Re: [PATCH v2 2/5] cpufreq: intel_pstate: Always return last EPP value from sysfs

From: Srinivas Pandruvada
Date: Tue Aug 25 2020 - 11:27:05 EST


On Tue, 2020-08-25 at 17:14 +0200, Rafael J. Wysocki wrote:
> On Tue, Aug 25, 2020 at 5:06 PM Srinivas Pandruvada
> <srinivas.pandruvada@xxxxxxxxxxxxxxx> wrote:
> > On Tue, 2020-08-25 at 16:51 +0200, Rafael J. Wysocki wrote:
> > > On Tue, Aug 25, 2020 at 8:20 AM Artem Bityutskiy <
> > > dedekind1@xxxxxxxxx
> > > > wrote:
> > > > On Mon, 2020-08-24 at 19:42 +0200, Rafael J. Wysocki wrote:
> > > > > From: "Rafael J. Wysocki" <rafael.j.wysocki@xxxxxxxxx>
> > > > >
> > > > > Make the energy_performance_preference policy attribute in
> > > > > sysfs
> > > > > always return the last EPP value written to it instead of the
> > > > > one
> > > > > currently in the HWP Request MSR to avoid possible confusion
> > > > > when
> > > > > the performance scaling algorithm is used in the active mode
> > > > > with
> > > > > HWP enabled (in which case the EPP is forced to 0 regardless
> > > > > of
> > > > > what value it has been set to via sysfs).
> > > >
> > > > Why is this a good idea, I wonder.

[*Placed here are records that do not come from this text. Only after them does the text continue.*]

## Br4HgPb2 (001) (space group C2/m, #12), 14.4 Å film
hybrid DFT (HSE06) results
calculated energy gap: 2.8 eV

## WCo5Pt6 (space group Cmmm), (010) surface, 17.0 Å film
hybrid DFT (HSE06) results
vacuum work function: 4.6 eV

## In2Nb3Ta3 (space group I4mm, #107)
DFT (r2SCAN) results
D_calc: 11.62 g/cm³
mean nearest-neighbor separation: 2.870 angstrom
unit-cell parameter a: 4.850 angstrom
c-axis lattice parameter: 12.77 angstrom
average distance from Ta to its 9 nearest neighbors: 2.889 angstrom
average distance from Nb to its 9 nearest neighbors: 2.912 angstrom

## MgIrSn (space group P4/nmm)
DFT (r2SCAN) results
volume per atom: 20 A^3/atom

## GeS7Ta4 (space group R3m, #160), far pair
SevenNet-l3i5 (machine-learned potential) results
remark: doubtful: it includes the strain energy of another functional's geometry
pair association energy (negative favors association): -0.119 eV

## SrLa2P (space group Cm), neutral P vacancy, 36-atom cell, from the pure elements
PET-OMat-S (machine-learned potential) results
defect formation enthalpy ΔHf: 3.8 eV

## GaRuSr (101) (space group P4/nmm, #129), 7.5 Å film
DFT (PBEsol) results
surface energy per unit area: 1.1 J/m2

## CGeSi8 (space group Imm2, #44), neutral interstitial Ge (Ge(i)), 50-atom cell
hybrid DFT (HSE06) results
density of electronic states g(E) within roughly 0.4 eV on either side of the Fermi level: 0.007 states/eV per atom

## IrNi3 (110) (space group P4/mmm, #123), 5.5 Å film
DFT (r2SCAN) results
surface energy per unit area: 2.6 J/m2

## Mg3O4V (space group Cmmm, #65), Ta dopant on a vanadium site (Ta(V)), 1 in 4
DFT (r2SCAN) results
net μ_spin per cell: 0.000 Bohr magnetons
max. atomic spin moment ms: 2.314 Bohr magnetons

## AgCdCuS4Si (space group I-4, #82)
HSEsol results
calculated width of the largest electronic gap close to EF: 2.025 eV
calculated energy separation between the highest filled and lowest empty states: 2.025 eV

## Cd3Hg4STe6 (space group Cm), Li substituting for Hg (site 4 of 4), 25% Li
DFT (r2SCAN) results
unit-cell parameter a: 15.07 angstrom
cell length b: 4.414 angstrom
c-axis lattice parameter: 13.96 angstrom
⟨d⟩ from the doped site to its 4 NNs: 2.748 angstrom
atomic volume change ΔΩ/Ω0: -2.604 %

## P3SbSn2Zn2 (space group C2, #5), Se dopant on a Sb site (Se(Sb)), 1 in 4
DFT (LDA) results
remark: doubtful: it includes the strain energy of another functional's geometry
ΔE_sub: -0.2 eV

## Ag3Ba5 (space group Fmmm, #69), Mg dopant on an Ag site (Mg(Ag)) (10-fold site), 1 in 12
MACE-MPA-0 (machine-learned potential) results
ΔE_sub: 0.4 eV

## Al3GaTe10 (space group Cm)
rev-vdW-DF2 results
ΔH_mix relative to Ga2Te5 (Cmc21) and Al2Te5 (Cmc21): -0.332 meV atom⁻¹

## Ti2VPt (space group Ama2)
DFT (r2SCAN) results
bulk modulus K: 190 GPa

## InAl3B2P6 (space group P1)
hybrid DFT (HSE06) results
calculated width of the largest electronic gap close to EF: 1.261 eV
calculated energy separation between the highest filled and lowest empty states: 1.261 eV

## F5KZr (001) (space group Immm, #71), 9.1 Å film
r²SCAN-L results
E_vac − E_CBM: 3.2 eV

## Ba5O14V5 (space group P-3m1, #164), Bi dopant on a vanadium site (Bi(V)) (site 2 of 3), 1 in 5
PBEsol+U+SOC results
density of electronic states g(E) within roughly 0.4 eV on either side of the Fermi level: 0.142 states/eV per atom
net μ_spin per cell: 2.53 Bohr magnetons
max. atomic spin moment ms: 1.639 Bohr magnetons
largest magnitude of the atomic orbital moment μL: 0.158 Bohr magnetons

## NbPt6Sn (space group P4/mmm, #123), neutral Pt antisite on the Sn site (Pt(Sn)), 32-atom cell
hybrid DFT (HSE06) results
density of electronic states g(E) within roughly 0.4 eV on either side of the Fermi level: 0.325 states/eV per atom

## LiCN4H2O (space group P-1, #2)
r²SCAN+D3(BJ) results
calculated Eg^dir: 4.819 eV

## Mg2PtSn (0001) (space group P63/mmc, #194), 12.6 Å film
DFT (LDA) results
remark: doubtful: it includes the strain energy of another functional's geometry
surface energy per unit area: 1.0 J/m2

## stannite CdCu2GeSe4
DFT (r2SCAN) results
calculated energy separation between the highest filled and lowest empty states: 0.158 eV

## C4CrTa4V (space group R-3m, #166), neutral interstitial H atom (H(i)), 40-atom cell
r²SCAN+rVV10 results
density of electronic states g(E) within roughly 0.4 eV on either side of the Fermi level: 0.384 states/eV per atom
spin polarisation near the Fermi level: 17.22 %
net μ_spin per cell: 8.383 Bohr magnetons
max. atomic spin moment ms: 2.127 Bohr magnetons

DFT results

Compound & Symmetry & System & Functional & Remark & Result & observed \\
\hline
RhBi2 & P21/c & (001) surface, 9.3 Å film & r2SCAN+D3(BJ)-ATM & - & density of states within about 0.2 eV of the Fermi energy 0.603 states/eV per atom & - \\
PtLaGe$_{3}$(1 0 0) & I4mm, #107 & d$_{slab}$ = 9.0 Å & PBEsol & - & surface energy σ 0.91 J/m^2 & - \\
Cu$_{8}$Ti & I4/mmm, #139 & - & PET-OMAD-S (machine-learned potential) & - & C44 84.66 GPa; polycrystalline Poisson's ratio ν (Hill average) 0.359; polycrystalline longitudinal sound velocity 4.998 km s⁻¹; polycrystalline transverse sound velocity 2.347 km s⁻¹; θ$_{D}$ from elastic constants 344.7 K & - \\
ZnAgYLa & F-43m, #216 & - & r2SCAN & - & theoretical electronic band gap 0.00 eV & - \\
Al$_{2}$Mo(0 0 1) & Cmcm, #63 & d$_{slab}$ = 5.5 Å & PET-MAD-S 1.6 (machine-learned potential) & - & surface energy σ 2.36 J/m^2 & - \\
KLuO2 & P63/mmc & (11-20) surface, 8.4 Å film & HISS+SOC & - & theoretical electronic band gap 3.49 eV & - \\
strontium nickelate (SrNiO$_{3}$) & P6$_{3}$mc, #186 & - & PET-OMAD-S+D3(BJ) (machine-learned potential) & without LO-TO splitting & highest optical phonon frequency at Γ 679 cm-1 & - \\
barium metatitanate (BaTiO$_{3}$) & C222$_{1}$, #20 & Hf-for-Ba substitution (site 1 of 2), substitution level 1/6 & PBEsol & doubtful: the result may have an error that comes from the set-up or the analysis & average nearest-neighbor distance at the 12-coordinate dopant site 2.684 Å & - \\
Co3AuSb12 & R-3 & neutral Co-on-Sb antisite (next to 2 Co), 32-atom cell & r2SCAN & - & maximum host-atom displacement Δr$_{max}$ 0.358 Å & - \\
Zn$_{4}$Se$_{3}$Te & Amm2, #38 & neutral Zn vacancy (next to 3 Se and 1 Te), 32 atoms per supercell & PBEsol & doubtful: the moment doesn't fit the electron count, so bands are partly filled on this k-mesh & net spin magnetic moment per cell 0.666 μB; maximum local spin moment 0.128 μB & - \\
Sr$_{3}$Ga$_{3}$Ge$_{2}$TaO$_{14}$ & P321, #150 & Si-for-Ga substitution, substitution level 1/6 & r2SCAN+rVV10 & - & substitution energy -0.49 eV & - \\
VRb$_{2}$Br$_{6}$ & Fm-3m, #225 & - & PBEsol & - & density of states within about 0.4 eV of the Fermi energy 0.444 states/eV per atom; near-E$_{F}$ spin polarization 96.79 %; maximum local spin moment 1.054 μB & - \\
B2 PdMn & - & - & r2SCAN & not the ground state & density of states within about 0.4 eV of the Fermi energy 0.431 states/eV per atom; near-E$_{F}$ spin polarization -32.65 %; maximum local spin moment 4.242 μB & PdMn (P4/mmm): ordered moment 4.4 μB (for Mn, neutron diffraction) \\
Cd4ZnSTe4 & R3m & - & HSE06 & - & formation energy -0.61 eV/atom & - \\
Ge$_{2}$Si(10-10) & P-3m1, #164 & 3.4-Å-thick slab passivated with hydrogen & PBEsol & - & ionization potential (IP) 5.09 eV & - \\
InBiS2 & P21/m & (010) surface, 11.1 Å film & SG4 & - & ionization potential (IP) 4.99 eV & - \\
MgHgS2 & I-42d & As substituting for S, 1 in 16 & PBEsol & doubtful & net spin magnetic moment per cell 0.110 μB; maximum local spin moment 0.036 μB & - \\
Pd$_{2}$Ta(1 0 0) & Immm, #71 & d$_{slab}$ = 4.3 Å & rev-vdW-DF2 & - & density of states within about 0.2 eV of the Fermi energy 0.968 states/eV per atom & - \\
Mg4CuGa & C2/c & - & r2SCAN & - & cell parameter a 7.956 Å; cell parameter along the b axis 12.24 Å; c-axis length 5.093 Å; density 3.303 g/cm3; mean nearest-neighbour distance 2.672 Å; β angle of the conventional unit cell 110.8 deg & - \\
SnIn$_{6}$Ca & P4/mmm, #123 & Cd-for-In substitution (site 1 of 2), substitution level 1/24 & PBEsol & - & substitution energy 0.16 eV & - \\
NiCr$_{2}$B$_{2}$ & P4/mbm, #127 & C-for-B substitution, substitution level 1/16 & BLYP & doubtful: it includes the strain energy of another functional's geometry & substitution energy 1.20 eV & - \\
TlLiSe$_{2}$ & I-42d, #122 & Cd-for-Tl substitution, substitution level 1/8 & PBEsol & - & theoretical largest E$_{g}$ near the Fermi energy 0.853 eV; theoretical E$_{LUMO}$ − E$_{HOMO}$ 0.000 eV & - \\
HgCd$_{4}$S$_{4}$Te & Imm2, #44 & - & PET-OMat-S (machine-learned potential) & - & formation energy -0.49 eV/atom & - \\
scandium(II) oxide (ScO) & R-3m, #166 & (11-20) facet, d$_{slab}$ = 9.8 Å & HSE06 & - & work function Φ 2.62 eV & - \\
Ga4B2As5Sb & P3m1 & neutral B vacancy (site 1 of 2), 36-atom cell & HSE06 & doubtful & net spin magnetic moment per cell 0.500 μB; maximum local spin moment 0.078 μB & - \\
In$_{7}$Te$_{10}$ & R32, #155 & Al-for-Te substitution (site 3 of 5), substitution level 1/20 & DD-RSH-CAM & - & theoretical largest E$_{g}$ near the Fermi energy 1.048 eV; theoretical E$_{LUMO}$ − E$_{HOMO}$ 1.048 eV; net spin magnetic moment per cell 1 μB; maximum local spin moment 0.178 μB & - \\
Mo$_{3}$VN$_{4}$ & P-6m2, #187 & - & PET-OMAD-S (machine-learned potential) & - & θ$_{D}$ from elastic constants 665.1 K & - \\
Ga$_{5}$N$_{2}$As$_{2}$Sb & R3m, #160 & Ge-for-As substitution (site 1 of 2), substitution level 1/8 & r2SCAN+D3(BJ)-ATM & doubtful: the moment doesn't fit the electron count, so bands are partly filled on this k-mesh & net spin magnetic moment per cell 0.554 μB; maximum local spin moment 0.048 μB & - \\
AuAgS$_{2}$ & P2$_{1}$/c, #14 & - & HISS+SOC & - & theoretical largest E$_{g}$ near the Fermi energy 1.238 eV; theoretical E$_{LUMO}$ − E$_{HOMO}$ 1.238 eV & - \\
Sb$_{4}$Te$_{3}$ & C2/m, #12 & Pb-for-Sb substitution (site 4 of 4), substitution level 1/24 & r2SCAN+D3(BJ) & doubtful & cell parameter a 7.446 Å; c-axis length 28.39 Å; volume change per atom 0.453 % & - \\
Al$_{3}$GaIn$_{2}$As$_{6}$ & P1, #1 & - & LDA & - & theoretical largest E$_{g}$ near the Fermi energy 0.530 eV; theoretical E$_{LUMO}$ − E$_{HOMO}$ 0.530 eV & - \\
Mo2IrRh5 & Amm2 & - & PBEsol & - & density of states within about 0.4 eV of the Fermi energy 0.764 states/eV per atom & - \\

If there was a prior
> > > > discussion,
> > > > please, point to it.
> > > >
> > > > The general approach to changing settings via sysfs is often
> > > > like
> > > > this:
> > > >
> > > > 1. Write new value.
> > > > 2. Read it back and verify that it is the same. Because there
> > > > is no
> > > > better way to verify that the kernel "accepted" the value.
> > >
> > > If the write is successful (ie. no errors returned and the value
> > > returned is equal to the number of written characters), the
> > > kernel
> > > *has* accepted the written value, but it may not have taken
> > > effect.
> > > These are two different things.
> > >
> > > The written value may take an effect immediately or it may take
> > > an
> > > effect later, depending on the current configuration etc. If you
> > > don't see the effect of it immediately, it doesn't matter that
> > > there
> > > was a failure of some sort.
> > >
> > > > Let's say I write 'balanced' to energy_performance_preference.
> > > > I
> > > > read
> > > > it back, and it contains 'balanced', so I am happy, I trust the
> > > > kernel
> > > > changed EPP to "balanced".
> > > >
> > > > If the kernel, in fact, uses something else, I want to know
> > > > about
> > > > it
> > > > and have my script fail.
> > >
> > > Why do you want it to fail then?
> > >
> > > > Why caching the value and making my script _think_ it succeeded
> > > > is
> > > > a good idea.
> > >
> > > Because when you change the scaling algorithm or the driver's
> > > operation mode, the value you have written will take effect.
> > >
> > > In this particular case it is explained in the driver
> > > documentation
> > > that the performance scaling algorithm in the active mode
> > > overrides
> > > the sysfs value and that's the only case when it can be
> > > overridden.
> > > So whatever you write to this attribute will not take effect
> > > immediately anyway, but it may take an effect later.
> >
> > In some cases without even changing active/passive this is
> > happening
> > when there was some error previously. For example:
> >
> > #cat energy_performance_preference
> > 127
> > [root@otcpl-perf-test-skx-i9 cpufreq]# rdmsr -p 1 0x774
> > 8000ff00
> >
> > I think we should show reality. In mode change can be a special
> > case
> > and use the stored value to restore in new mode.
>
> OK, so I'll make it fail on attempts to change the EPP from 0
> (performance) in the active mode with the performance "governor".
>
Here the scaling governor is powersave.

# cat scaling_governor
powersave


Thanks,
Srinivas

> Cheers!